What BBQ should I buy?


Active Member
Once again, thank you to everyone for all the opinions and info.

I feel like I'm leaning towards a medium size 3-burner propane grill of some sort with a basic Weber charcoal to work on learning that style if I can carve out space for both.

Just as an example, after making this post yesterday I realized that I didn't feel like having the drive in burgers that kid #1 requested (he got to pick dinner yesterday). So I grabbed a couple of chicken breasts, marinated for a bit, and then took them across the street to my old grill. Would I have made the last minute decision and spent the time/money to fire up a charcoal grill for two chicken breasts? I'm not sure that I would have.

On the other hand, all the folks who love charcoal aren't wrong. It's been too long since I've had some of that classic flavor...
For me I like propane for the ease of cleanup and time spent cooking. I've never tried the charcoal/wood grills and I'm sure they're great but there are times during the week when I just don't have the time to spend watching the grill. For a weekend of leisure with plenty of time on my hands, I'm sure the charcoal/wood would be a great fit plus I don't have the space for 2 grills..

▬▬▬▬▬▬▬▬▬▬

= ABOUT THIS TASK =
In the barbecue discussion, what size and type of propane grill does the Active Member say they are leaning towards?

= INPUT DATA =
▬▬▬▬▬▬▬▬▬▬

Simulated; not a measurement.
{"formula": "PuZrH4", "space_group": "P4/mmm", "property": "magnetic ground state among collinear orders", "method": {"name": "r²SCAN", "program": "dft", "known_error": "On compounds of Ce, Yb and the actinides in our tests, it told rightly whether a magnet has a net moment or is an antiferromagnet in 29 of 41, and gave moments to 30 of 43 that have no magnetic order."}, "notes": ["The moments are spins alone, and a site's is that within a sphere whose radius is about 0.4 of its atom's shortest bond.", "The values with spin–orbit coupling rest on a further run, with no atom moved and the spins started along c. All the others leave it out. A small change in an actinide's spin doesn't show that the coupling matters little.", "A partly filled 5f shell has several states in r²SCAN, and a calculation can end in one that is up to 0.1 eV per atom above the lowest, with another gap and another ranking of the magnetic orders. In our tests, r²SCAN's volumes for metals with moments on plutonium ran from 6% too small to 10% too large.", "The moments on plutonium are the spins alone, without the orbital moment, which opposes the spin and is usually as large or larger. The real moments on plutonium, and their order, may be quite different, and in many such metals they vanish. With five 5f electrons plutonium's real moment is about 1 μB at most, and with six it is zero, so a larger spin here doesn't mean a larger real moment.", "The fillings of the 5f orbitals in these states weren't compared, so some of the difference between them may not be a coupling of the spins.", "DFT can miss strong correlation in the 5f bands of plutonium, so the real states at the Fermi level may be quite different.", "r²SCAN can give a metal moments that are too large, or that the real one lacks, and can choose the wrong order."], "caution": "Some of these results are doubtful; see the notes after them.", "values": {"magnetic_order": "antiferromagnetic", "kind_of_order_is_decided_in_this_method": true, "net_moment_μB_per_formula_unit": 0.0, "site_moments_μB": {"Pu": [4.39, -4.39]}, "with_spin_orbit": {"sizes_of_spin_moments_μB": {"Pu": 4.18}}, "without_it_on_the_same_k_points": {"sizes_of_spin_moments_μB": {"Pu": 4.39}}, "list_of_orders": [{"order": "the ground state's order (spins opposed in half of the Pu–Pu pairs at 3.46 Å and none at 5.37 Å)", "energy_meV_per_magnetic_atom": -19.0}, {"order": "spins opposed in half of the Pu–Pu pairs at 3.46 Å and half at 5.37 Å", "energy_meV_per_magnetic_atom": -9.0}, {"order": "spins opposed in half of the Pu–Pu pairs at 3.46 Å and all at 5.37 Å", "energy_meV_per_magnetic_atom": -4.2}, {"order": "parallel spins", "energy_meV_per_magnetic_atom": 0}, {"order": "spins opposed in all of the Pu–Pu pairs at 3.46 Å and none at 5.37 Å", "energy_meV_per_magnetic_atom": 55}]}, "structure": {"cell": {"a": 3.461, "c": 5.364}, "sites": [["Pu", "1a", 0, 0, 0], ["Zr", "1d", 0.5, 0.5, 0.5], ["H", "4i", 0, 0.5, 0.2824]], "relaxed_in": "r²SCAN", "starting_structure": "a calculated one from the Alexandria database"}, "ground_state": {"method": "r²SCAN", "program": "dft", "energy_above_hull_meV_per_atom": 39}, "notes_on_the_results": {"notes": ["By their coarse meshes of k-points, the list's energies can be several meV off.", "Spins are opposed in half of the Pu–Pu pairs at 3.46 Å and in all at 4.90 Å. The spins form alternating (100) layers, 3.5 Å apart.", "This is the lowest state found from seven collinear starts. The list's distances and energies, per Pu, are from rougher runs with fewer k-points, on the structure relaxed from parallel spins. With the two compared states relaxed and with the full k-points, this state lies 21 meV per Pu below parallel spins. The list leaves out further states, from +73 up.", "In its magnetic order, a distortion strains the crystal by up to 0.6% and shifts atoms by up to 0.02 Å, which is averaged out in the structure that is given."]}}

▬▬▬▬▬▬▬▬▬▬

= FINISHED EXERCISE =
A medium size 3-burner propane grill